RegEx Help

Hi Folks (and especially Kem),

I’ve been trying to come up with a regex filter to take a line of text and pull out the fields, but there may be whitespace in the last field (the filename). The original text looks like this:

i 12K [1] -rw-rw-rw- 1 Administ root 20451742 May 7 2012 F:\\50 GB MP3 Folder\\Chicago\\At Carnegie Hall\\01 In The Country (LP Version).mp3 i 22840K [1] -rw-rw-rw- 1 Administ root 10250194 May 7 2012 F:\\50 GB MP3 Folder\\Chicago\\At Carnegie Hall\\02 Fancy Colours (LP Version).mp3

I would like to convert it to10 fields:

i 12K [1] -rw-rw-rw 1 Administ root 20451742 May 7 2012 F:\\50 GB MP3 Folder\\Chicago\\At Carnegie Hall\\01 In The Country (LP Version).mp3

Other considerations

  • the character number of any field may move
  • the number of spaces may differ
  • the path component may contain any allowed character, including many special characters and multibyte characters

Thoughts?

Kem - an example of creating such a filter with RegExRx would be cool.

This looks like output from ls, so we know what each column will be.
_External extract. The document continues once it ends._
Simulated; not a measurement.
{"kind": "the pinning of a ferroelectric domain wall by a point defect", "material": "HfO₂", "phase": "the polar orthorhombic phase (Pca2₁), with its long axis a, its polar and spacer layers of oxygen stacked along b, and its polar axis c. Its non-polar parent is taken as the cubic fluorite", "condition": "on its own relaxed lattice", "wall": "180° wall on (010), with the tetragonal pattern kept and the polar layers in register", "domains": "B is A under the operation (−a,b,−c) about a cation's site of the cubic fluorite. The tetragonal pattern is the oxygen columns' alternating shift along a.", "route": "As the wall moves, each oxygen stays within its own tetrahedron of cations.", "defect": "La in place of Hf, with a charge of −1", "site": "at (0, 0, 0) of the non-polar parent's cell", "method": "Plane-wave PAW DFT at 0 K, with no applied field and no zero-point energy, in our DFT code, whose builds are named with the runs below. The main method is r²SCAN+rVV10, on whose forces the structures were relaxed. The periodic cell has 432 sites and two walls, and is 45 Å long. Its vectors are held at the clean cell's, midway through a step. The defect repeats every 10.5 Å along the wall, one to 106 Å², and every energy is for that area. A uniform background balances its charge, with no correction. Its images make a charged sheet, whose field can attract a wall that is more polarisable than a domain. One wall was put at 4 places, 5.0 Å apart. At each, the defect began on its own site, wherever the switching had carried that, and its diffusion wasn't searched. Deep in a domain the defect lies 13.8 Å or more from either wall. Each time DFT relaxed it, the learned potential PET-MAD then relaxed 11 shaken copies, and DFT tried the lowest other forms that it found, and those from the wall's other places, if any. PET-MAD also relaxed up to 10 starts each time with one nearby oxygen moved by about 1 Å. DFT tried up to three low forms from those, and any like forms from the other places, short of a hop, which lowered none of the structures. A climbing elastic band joins each place to the next. It began on the clean wall's path, and on another too where PET-MAD found a lower one from other orders of the moving rows. The values in r²SCAN, PBEsol, LDA and HSE06 are single points on the main method's structures, stretched to each one's own lattice, which tend to agree better than separate relaxations would. Our DFT code's energies are on a shifted 2×2×1 k-mesh, at a cutoff of 540 eV (510 in HSE06). Its search for lower electronic states was on for each of those points, which were closed shells, without spin.", "numerical_checks": "For 20 defects in AlN, GaN and ZnO, a cell of 1.5 or 2 times the area, with longer columns, changed 19 bindings by 0.008 eV on average (4%), and one by 46% (GaN's N vacancy with a charge of +3, whose gap closes in both cells). But the barrier through the defect, less the clean wall's, fell in all but one, on average by 100% of its mean size, and in three enough to change its sign. For three defects in PbTiO₃, at 2.25 times the area, those two changes were 26% and 93%. For four at HfO₂'s Pbca wall, at twice the area, they were 10% and 117%, and for a charged vacancy the second changed sign. At another of HfO₂'s (010) walls three bindings fell by 8 to 38%, most for a charged vacancy that had held the wall partway through a step. So barriers, and such bindings, hold only for the cell that is named. Other walls of fluorites, and the niobates, hadn't been compared so. In 16 cases VASP's bindings on the same structures differed by 4% on average. Three times as many shaken copies changed none of 15 defects in AlN, HfO₂ and PbTiO₃ by over 1 meV, but shakes can miss a lower form altogether. For La paired with a vacancy in HfO₂ they missed one that is 0.7 eV lower (60% of the binding that it had seemed to have), in which several oxygens have moved, one of them into the vacancy's cage. Starts with one oxygen moved far then found it. Only fluorites can have had such starts, and the method says if they did. A relaxation can also keep a higher spin state, as Mn's did in PbTiO₃, by about 0.55 eV (more than its binding).", "series": ["The 180° wall on (010), with the tetragonal pattern kept and the polar layers in register, moving so that each oxygen stays within its own tetrahedron of cations, in HfO₂, on its own relaxed lattice, with a defect at (0, 0, 0) of the non-polar parent's cell, in a supercell of 432 sites, changing the defect", "The 180° wall on (010), with the tetragonal pattern kept and the polar layers in register, moving so that each oxygen stays within its own tetrahedron of cations, in HfO₂, with La in place of Hf, with a charge of −1, at (0, 0, 0) of the non-polar parent's cell, changing the cell's width", "The 180° wall on (010), with the tetragonal pattern kept and the polar layers in register, moving so that each oxygen stays within its own tetrahedron of cations, with La in place of a cation, with a charge of −1, at (0, 0, 0) of the non-polar parent's cell, in a supercell of 432 sites, changing the crystal"], "lab_check": "No measured wall energy, barrier or binding energy was found for HfO₂ or ZrO₂, so these values are unchecked. Of the first twelve 180° walls calculated in Hf₀.₅Zr₀.₅O₂, the main method's lowest is the one that is locally Pbca, which is the one that has been imaged (PMC8814215). That is a weak test, since earlier calculations agree. A preprint's line scans find more La at two of HfO₂'s walls than in the domains (arXiv:2603.15041), and our mark, set beforehand, was that La paired with a vacancy binds by over 0.05 eV at more than half of the walls. It does so at four of the six that were calculated, one of them by only 0.07 eV, and the other two give no binding, since the vacancy hops. That too is weak, as it tests only a sign, and our rule for telling a hop was settled after those runs.", "frame": "The wall lies in the xy plane, with the domain A above it and B below, and a step moves it upwards, so that B grows. From the non-polar parent, A's cations are shifted against its anions towards +x, and B's towards −x, and at a 90° wall both towards +z as well. A row is a line of atoms along x.", "meanings": "The binding energy is how far the lowest of the wall's places lies below the defect deep in the domain that it prefers. It's about zero or negative for a defect that repels the wall. The highest climb is the largest rise from any place to a later one as the wall passes, where steps beyond those calculated are taken to have the clean barrier.", "binding_energy_eV": {"r²SCAN+rVV10": 0.251, "r²SCAN": 0.224, "PBEsol": 0.225, "LDA": 0.267, "HSE06": 0.197}, "energy_deep_in_B_less_that_deep_in_A_eV": {"r²SCAN+rVV10": 0.001, "r²SCAN": 0.003, "PBEsol": 0.001, "LDA": -0.001, "HSE06": 0.004}, "clean_wall's_barrier_eV": {"r²SCAN+rVV10": 0.523, "r²SCAN": 0.56, "PBEsol": 0.463, "LDA": 0.377, "HSE06": 0.504}, "barrier_of_the_step_through_the_defect_upwards_and_downwards_eV": {"r²SCAN+rVV10": [0.178, 0.651], "r²SCAN": [0.199, 0.616], "PBEsol": [0.128, 0.549], "LDA": [0.054, 0.552], "HSE06": [0.15, 0.523]}, "highest_climb_to_pass_the_defect_upwards_and_downwards_eV": {"r²SCAN+rVV10": [0.775, 0.972], "r²SCAN": [0.786, 0.934], "PBEsol": [0.689, 0.873], "LDA": [0.645, 0.891], "HSE06": [0.704, 0.839]}, "agreement": "The methods agree on the sign of the defect's binding energy to the wall, and span 26% of the largest value. The methods agree on the sign of the barrier of the step through the defect, as the mean of its two directions, less the clean wall's, and span 56% of the largest value. The methods agree on the sign of the highest climb to pass the defect, in the harder direction, less the clean wall's barrier, and span 35% of the largest value.", "as_the_wall_passes": {"states": ["defect deep in A", "wall 8.8 Å below the defect", "top of band 1", "wall 3.8 Å below the defect", "top of band 2", "wall 1.3 Å above the defect", "top of band 3", "wall 6.2 Å above the defect", "defect deep in B"], "energies_eV": {"r²SCAN+rVV10": [0.0, 0.023, 0.721, 0.222, 0.4, -0.251, 0.306, -0.07, 0.001], "r²SCAN": [0.0, 0.022, 0.711, 0.193, 0.392, -0.224, 0.338, -0.063, 0.003], "PBEsol": [0.0, 0.019, 0.648, 0.197, 0.325, -0.225, 0.267, -0.067, 0.001], "LDA": [0.0, 0.019, 0.623, 0.23, 0.284, -0.268, 0.176, -0.079, -0.001], "HSE06": [0.0, 0.021, 0.642, 0.177, 0.327, -0.197, 0.303, -0.06, 0.004]}}, "in_r²SCAN+rVV10": {"clean_wall_energy_mJ_per_m2": 420, "single_domain": {"lattice_Å": {"a": 5.231, "b": 5.018, "c": 5.043}, "change_of_polarisation_as_the_wall_passes_by_Berry_phases_µC_per_cm2": 108.0}, "deep_in_A": {"La in place of Hf": {"distances_to_the_nearest_counter_ions_Å": [2.22, 2.3, 2.37, 2.4, 2.42, 2.43, 2.46, 3.01], "Bader_charge": 2.14}, "furthest_move_of_a_host_atom": "O, by 0.32 Å"}, "deep_in_B": {"La in place of Hf": {"distances_to_the_nearest_counter_ions_Å": [2.22, 2.3, 2.37, 2.4, 2.41, 2.43, 2.46, 3.01], "Bader_charge": 2.14}, "furthest_move_of_a_host_atom": "O, by 0.32 Å"}, "at_the_lowest_of_the_wall's_places": {"La in place of Hf": {"distances_to_the_nearest_counter_ions_Å": [2.22, 2.31, 2.38, 2.38, 2.46, 2.51, 2.53, 2.75], "Bader_charge": 2.15}, "furthest_move_of_a_host_atom": "O, by 0.37 Å"}}, "from_the_last_filled_level_to_the_first_empty_one_on_the_k-mesh_deep_in_A_deep_in_B_and_at_the_lowest_place_eV": {"about": "The charged sheet bends the bands across this cell, which can narrow these by 1 eV or more. So they're neither the crystal's gap nor a lone defect's level.", "r²SCAN+rVV10": [4.83, 4.84, 4.62], "HSE06": [5.95, 5.96, 5.74], "with_the_walls_and_no_defect": {"r²SCAN+rVV10": 4.9, "HSE06": 6.05}}, "structure_in_r²SCAN+rVV10": {"about": "The atoms within 3.9 Å of the defect at the lowest of the wall's places, in Å from it.", "atoms": ["La 0.000 0.000 0.000", "O -0.931 0.645 -1.911", "O -1.456 -1.218 1.319", "O 1.264 1.291 1.543", "O 1.929 -0.935 -1.031", "O 1.250 -1.643 1.345", "O -0.919 -2.094 -1.026", "O -1.458 1.463 1.455", "O 1.569 1.700 -1.494", "O -0.809 3.121 -0.922", "Hf 2.367 -0.166 2.512", "Hf -0.195 -2.561 2.470", "Hf 2.417 0.071 -2.641", "Hf -0.158 2.374 -2.679", "O -3.364 -0.813 -0.998", "Hf 2.508 -2.621 0.041", "Hf 2.470 2.662 0.081", "O 0.609 -0.733 3.518", "Hf -2.580 -2.615 0.078", "Hf -2.709 -0.144 2.496", "Hf -0.148 2.694 2.521", "Hf -2.595 2.636 0.081", "Hf -2.682 0.059 -2.680"]}, "run_times": ["r²SCAN+rVV10 relaxation of the unit cell in our DFT code, with starts or steps proposed by the learned potential PET-MAD, and its Berry phases (12 atoms): 73 s on 8 vCPUs (AMD EPYC).", "r²SCAN+rVV10 relaxations and elastic bands of a clean wall in our DFT code, with starts or steps proposed by the learned potential PET-MAD (108 atoms): 2,751 s on 8 vCPUs (AMD EPYC).", "r²SCAN+rVV10 single points in our DFT code, with a search for lower electronic states (108 atoms): 905 s on 8 vCPUs (AMD EPYC).", "r²SCAN+rVV10 relaxations and elastic bands of the clean wall in the defect's cell, in our DFT code, with starts or steps proposed by the learned potential PET-MAD (432 atoms): 25,130 s on 32 vCPUs (AMD EPYC).", "r²SCAN+rVV10 relaxations of the defect with the wall at one place, in our DFT code, with starts or steps proposed by the learned potential PET-MAD, 6 runs (432 atoms): 967 to 1,491 s each on 32 vCPUs (AMD EPYC).", "r²SCAN+rVV10 relaxations in our DFT code, where the defect's forms at the wall's places differed, from each other's: 9 s on 32 vCPUs (AMD EPYC).", "a search by the learned potential PET-MAD for forms of the defect with one anion moved far, and r²SCAN+rVV10 relaxations in our DFT code of any low ones, 6 runs: 145 to 268 s each on 32 vCPUs (AMD EPYC, Intel Xeon).", "r²SCAN+rVV10 elastic bands of one step of the wall, in our DFT code, with starts or steps proposed by the learned potential PET-MAD, 3 runs (432 atoms): 8,507 to 19,283 s each on 32 vCPUs (AMD EPYC).", "r²SCAN+rVV10 single points in our DFT code, with a search for lower electronic states, 2 runs (432 atoms): 6,843 to 10,418 s each on 32 vCPUs (AMD EPYC).", "r²SCAN relaxation of the unit cell in our DFT code, with starts or steps proposed by the learned potential PET-MAD, and its Berry phases (12 atoms): 61 s on 8 vCPUs (AMD EPYC).", "r²SCAN single points in our DFT code, with a search for lower electronic states, 2 runs (432 atoms): 6,002 to 8,999 s each on 32 vCPUs (AMD EPYC).", "PBEsol relaxation of the unit cell in our DFT code, with starts or steps proposed by the learned potential PET-MAD, and its Berry phases (12 atoms): 63 s on 8 vCPUs (AMD EPYC).", "PBEsol single points in our DFT code, with a search for lower electronic states, 2 runs (432 atoms): 1,455 to 3,493 s each on 32 vCPUs (AMD EPYC, Intel Xeon).", "LDA relaxation of the unit cell in our DFT code, with starts or steps proposed by the learned potential PET-MAD, and its Berry phases (12 atoms): 55 s on 8 vCPUs (AMD EPYC).", "LDA single points in our DFT code, with a search for lower electronic states, 2 runs (432 atoms): 1,499 to 2,881 s each on 32 vCPUs (AMD EPYC, Intel Xeon).", "HSE06 relaxation of the unit cell in our DFT code, with starts or steps proposed by the learned potential PET-MAD (12 atoms): 63 s on 8 vCPUs (AMD EPYC).", "HSE06 single points in our DFT code, with a search for lower electronic states, 2 runs (432 atoms): 734 to 1,335 s each on one H200."]}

The pattern would be something like this:

^(\\w)\\x20+(\\S+)\\x20+(\\S+)\\x20+(\\S+)\\x20+(\\d+)\\x20+(\\S+)\\x20+(\\S+)\\x20+(\\d+)\\x20+(\\w+\\x20+\\d{1,2}\\x20+(?:\\d{4}|\\d{2}:\\d{2}))\\x20+([^\\r\
]+)

I’m not sure how I’d provide that example other than that I used RegExRX to create the pattern, checking the output as I went.

Note that “\x20” denotes a space. You could certainly use a space instead, but I prefer this as I often use free-space mode and spaces don’t count in that mode.

“\S” means any character that isn’t a whitespace.

“\w” means any word character.

“\d” means any digit.

The fields in each line will be in SubExpressionString( 1 ) through ( 10 ).

(I adjusted the pattern to account for times when, instead of the year, the time is given instead. That this part: code[/code])

Thanks, Kem. I just went step by step with RegExRx and finally got that result. I was trying to get too granular with the 8th and 9th fields.